Prep 15 mins
Cook 25 mins
A beautifully presented cake from another time. From the Southern chapter of the United States Regional Cookbook, Culinary Arts Institute of Chicago, 1947.
- 1⁄2 cup butter (no susbstitutions)
- 2 cups sugar
- 2 cups cake flour, sifted (all-purpose is fine if you don't have cake flour)
- 1⁄2 cup evaporated milk, diluted with
- 1⁄2 cup water
- 6 teaspoons baking powder
- 7 egg whites
- 1⁄2 teaspoon rose water (orange extract is nice, too)
- lady baltimore frosting (Lady Baltimore Filling and Icing)
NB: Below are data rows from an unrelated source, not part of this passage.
Estimates, from a fitted model

Columns: ML-estimated band gap [eV]; ML-estimated bulk modulus B [GPa]; ML-estimated ion-clamped dielectric constant
AgRbSe₃S is 1.88 17.6 5.8
B₀.₀₁₁₅Al₀.₂₁₈₅In₀.₀₂Ga₀.₇₅As is 1.64 75 10.2
Ge(MoO3)2 is 1.05 213 6.3
Zn₃Rb₉As₅ is 1.32 17.0 5.1
Cd₀.₈Cu₀.₂O is 1.96 137 5.7
MnPrCuS3 is 1.85 67 7.7
LaNa₃TeSCl₂ is 3.11 30.5 4.14
Sr3Bi1.06Ti0.0776N0.8924O0.05 is 0.84 48.3 9.3
orthorhombic Li₂EuGeSe₄ (Ama2) is 2.23 36.8 5.6
LaAu0.947Sb1.5Si0.5 is 0.47 75 17.3
Lu0.52Nd0.48VO4 (I41/amd) is 3.60 127 3.96
TlSmF₂S₆ is 2.14 26.8 5.1
Ni3Sb6Bi4O24 is 2.59 138 4.75
Mg2SiSe4 is 3.02 51 5.5
Cu₂SrGeO₄ is 2.26 87 4.04
Sb₀.₇₂Bi₀.₂₈SeI is 1.46 22.2 10.8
Formula & Theory & Interface energy [J/m²] \\
\hline
ZrW2 deposited on c-BN(110) & ML-DFT-r2SCAN & 3.32 \\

amorphous Si34Ge14Te52 / an ML model of a learned potential / mass density (ρ) 4.37 g/cm^3
Ag7AsSe6 (Cm, monoclinic) / ML-r2SCAN / electron effective mass 0.192 m0
NiAl (111)/ZnGa2Te4 (100) Schottky contact / ML-r2SCAN+rVV10 with HSE06 band edges (remark: this method failed a lab check) / electron Schottky barrier 1.05 eV
amorphous Mg25.4Bi17Si2.2O55.4 / ML-r2SCAN+rVV10 (remark: a learned potential made the glass) / Young modulus 76 GPa
Li4Zr3ScTe8 (R3) / ML-r2SCAN / modulus of rigidity (G) 27.7 GPa
ZrZn2O4 (Fd-3m, cubic) / ML-r2SCAN / ε(0) 16.9
InTi2Na2SiNO7 (P-1, triclinic) / ML-DD-r2SCANH with spin-orbit coupling / estimated band gap 5.00 eV
Cu2GaCd4SiS8 (C2/c, monoclinic) / ML-HSE06 / estimated band gap 0.36 eV
KSnH2C3Cl4 (C2/c, monoclinic) / ML-r2SCAN and r2SCAN+rVV10 / high-frequency dielectric constant 3.23
Li2CaO4 (I4_1/a, tetragonal), Ca/Li site exchange, charge: 0 / ML-r2SCAN / energy required to interchange two atoms on nearby lattice sites 1.78 eV
CdLi4Ge2S7 (Cc, monoclinic), (100) face / an ML model of the study of adsorption in HSE06 (starting from r2SCAN's structures) / ΔE_H* (HSE06) 0.87 eV
Tl (0001) contact to single-layer MoSi2N4 / ML-r2SCAN+rVV10 / rigid work of separation 0.33 J m⁻²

Task: estimate the ML-HSE result for a Li-for-Zn substitution (Li_Zn) in orthorhombic Ag₂ZnSiS₄ (space group Pmn2₁) (remark: further charges may be stable).
Answer: charge-state transition level (−/0) referenced to the VBM 0.12 eV

Q: What does ML-r2SCAN+rVV10 give for a Ga₂O₃(100) [C2/m]/CdBr₂(0001) [P6₃mc] [4H polytype] stack (remark: this method failed a lab check)?
A: The interface separation energy is 0.28 J/m^2.

Task: estimate the ML-r²SCAN result for amorphous Ge₃₅In₁₀Se₅₅ (remark: a learned potential made the glass).
Answer: zero-frequency dielectric constant 19.4

Q: What does ML-r2SCAN+rVV10 give for tetragonal ZrSiSe (space group I4/mmm)?
A: The formation energy per atom is -1.18 eV/atom.

Q: What does ML-r2SCAN+rVV10 give for tetragonal La₄CuAu₂Ge₈ (space group I4̄2m)?
A: The formation energy per atom is -0.71 eV/atom.

Q: What does ML-r2SCAN+rVV10 give for amorphous Si₃₈As₇Se₅₅ (remark: a learned potential made the glass)?
A: The modulus of elasticity is 19.4 GPa.

Task: estimate the ML-r2SCAN+rVV10 result for orthorhombic MgInGeN₃ (space group C222₁).
Answer: elastic shear modulus 77 GPa

Task: estimate the ML-r2SCAN+rVV10 result for double-layer TiNbSe₄ (remark: this method failed a lab check).
Answer: separation work 0.356 J/m^2

Task: estimate the ML-r²SCAN result for orthorhombic Tl₂WO₆ (space group Pbca).
Answer: K0 117 GPa

Q: What does ML-HSE06+SOC give for In0.0625Al0.9375As0.25Sb0.75/InP0.4375Sb0.5625 on GaSb(001) (remark: this method failed a lab check)?
A: The VBO (In₀.₀₆₂₅Al₀.₉₃₇₅As₀.₂₅Sb₀.₇₅ relative to InP₀.₄₃₇₅Sb₀.₅₆₂₅) is -0.26 eV.

Task: estimate the ML-r2SCAN with HSE06's shift result for amorphous As51In14Te35 (remark: a learned potential made the glass; this method failed a lab check).
Answer: estimated Tauc gap energy ET 0.71 eV

Task: estimate the ML-r²SCAN result for trigonal ordered Fe₃Si₂.₅Ge₄.₅ (space group P3m1).
Answer: elastic shear modulus 68 GPa

Task: estimate the ML-r²SCAN result for trigonal LaGeNi₂Si₂ (space group P3̄m1).
Answer: elastic shear modulus 62 GPa

Task: estimate the ML-r2SCAN with hybrid band edges result for an amorphous ScO₁.₀₉N₀.₂₇ gate dielectric on single-layer MoS₂ (remark: a learned potential made the glass; this method failed a lab check).
Answer: conduction band offset (CBO, barrier for electrons) 2.48 eV

Q: What does ML-r2SCAN+rVV10 give for Ba(110) bonded to MgSiN₂(010) (β-NaFeO2 structure) (remark: this method failed a lab check)?
A: The work of interfacial separation per unit area is 1.34 J/m^2.

Q: What does ML-r2SCAN+rVV10 give for orthorhombic SrI₂ (space group Pnma) (remark: without LO-TO splitting)?
A: The highest Γ-point phonon frequency is 137 cm^-1.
# Predictions of a model fitted to DFT for materials that may not exist

Formula; Space group; Method; Result
Ca-Au-In compound CaAu6In; P6_3/m, #176; ML-r²SCAN; elastic constant (C12) 99 GPa
ZnSe (110)/Ca3GeO (121) stack, fit 3; -; ML-r2SCAN+rVV10; interface dipole 2.07 eV
Sr-La-Sc-Ag compound Sr6La9Sc20Ag5; P3m1, #156; ML-r²SCAN; resistivity times mean free path along worst axis 114 ×10⁻¹⁶ Ω m²
scandium copper antimonide Sc12Cu5Sb; Immm, #71; ML-r²SCAN; predicted band gap with spin-orbit coupling 0.00 eV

- Preheat oven to 350F; grease three 9" layer cake pans, line with waxed paper and grease paper.
- Beat egg whites stiffly; fold in rose water and set to the side.
- Cream butter and sugar together in another bowl until fluffy.
- Sift baking powder and flour together.
- Add flour and milk alternately to the creamed mixture, beating vigorously each time.
- Fold in stiffly beaten egg whites; pour evenly into prepared pans and bake for 25 minutes.
- Cool slightly in pans; turn out onto cooling racks and peel waxed paper carefully from cakes.
- Fill and frost with Lady Baltimore frosting/filling.